I am not religeous but I don’t mind cherry picking from religeon when it suits me. Take Christmas, which I like a lot, even though I’m a (secular) Jew. Or take Shabbat, the technically religeous seventh day of rest embedded deep and far into the history of Jews, which I have adapted into a Friday-Saturday ‘Techno Shabbat’ on which I go offline for 24 hours and instead read, talk, be un-digital.
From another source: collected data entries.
# ML estimates for possibly hypothetical materials (not simulated directly)

With ML-HSE06+SOC, we obtain for the interface of In0.9375Ga0.0625As0.8125Sb0.1875 with In0.9375Ga0.0625As grown on InAs(001) (remark: this method failed a lab check) an electron barrier from the first layer into the second of -0.04 eV.
With ML-HSE06+SOC, we obtain for InAs0.75P0.25/GaSb on InAs0.4375P0.5625(001) (remark: this method failed a lab check) an electron barrier from the first layer into the second of 0.90 eV.
Calculations on the interface of In0.0625Al0.1875Ga0.75As with Al0.4375Ga0.5625As0.625P0.375 grown on Al0.25Ga0.75As(001) with ML-HSE06+SOC (remark: this method failed a lab check) yield an electron barrier from the first layer into the second of 0.13 eV.
With ML-HSE06+SOC, we obtain for Al0.3125Ga0.6875P/In0.125Al0.375Ga0.5P on GaAs(001) (remark: this method failed a lab check) an electron barrier from the first layer into the second of 0.05 eV.
Calculations on the interface of Al0.6875Ga0.3125Sb with InAs0.125P0.5Sb0.375 grown on InP(110) with ML-HSE06+SOC (remark: this method failed a lab check) yield an electron barrier from the first layer into the second of -0.46 eV.
Calculations on the interface of Hg0.6875Mg0.3125Se with MgS0.375Te0.625 grown on CdSe(110) with ML-HSE06+SOC (remark: this method failed a lab check) yield an electron barrier from the first layer into the second of 1.72 eV.
Calculations on In0.875Al0.125As/InSb on GaSb(001) with ML-HSE06+SOC (remark: this method failed a lab check) yield an electron barrier from the first layer into the second of 0.60 eV.
Calculations on the interface of Al0.5Ga0.5As0.5P0.5 with AlP grown on ZnSe0.9375Te0.0625(110) with ML-HSE06+SOC (remark: this method failed a lab check) yield an electron barrier from the first layer into the second of -0.40 eV.
With ML-HSE06+SOC, we obtain for the interface of In0.75Ga0.25As with In0.875Ga0.125P grown on AlP(001) (remark: this method failed a lab check) an electron barrier from the first layer into the second of 0.36 eV.
With ML-HSE06+SOC, we obtain for the interface of ZnS0.6875Te0.3125 with Ge grown on GaAs0.125P0.875(001) (remark: this method failed a lab check) an electron barrier from the first layer into the second of -0.19 eV.
Calculations on the interface of InAs0.8125P0.1875 with MgSe0.75Te0.25 grown on GaSb(001) with ML-HSE06+SOC (remark: this method failed a lab check) yield an electron barrier from the first layer into the second of 1.34 eV.
With ML-HSE06+SOC, we obtain for In0.125Al0.6875Ga0.1875As/GaSb on Hg0.625Mg0.375S(001) (remark: this method failed a lab check) an electron barrier from the first layer into the second of 0.10 eV.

But over the summer, when so much closes for six to seven weeks (Schools, Parliament, even business basically shuts for at least a month) I thought of another observance, the Christian Lent: 40 days and nights of abstention before Easter. For most people this means a type of food, or alcohol. Often people say they go ‘dry’ during January for a similar reason: a detox.

So I’m taking the summer off social media. No daily, hourly, more than hourly updates on Facebook, Twitter, Linked-In, but a pause to get into a different rythmn, and to watch the world turn differently, without narrating it, illustrating it, instantly, or reacting to the ways other people do.

For During the 1920s and 1930s Jews in America campaigned for weekly Shabbat to become culturally normal. The ‘Shomer Shabbat’ movement was successful. Campaigners against 24/7 Sunday trading might learn from this campaign.

So I’m taking a leaf out of the book of my forbears and adapting it for the six-seven weeks before ‘term’ restarts.

I wish you a restful, low-to-no digital Summer. And yes, when I’m back online, I’ll be posting how I got on.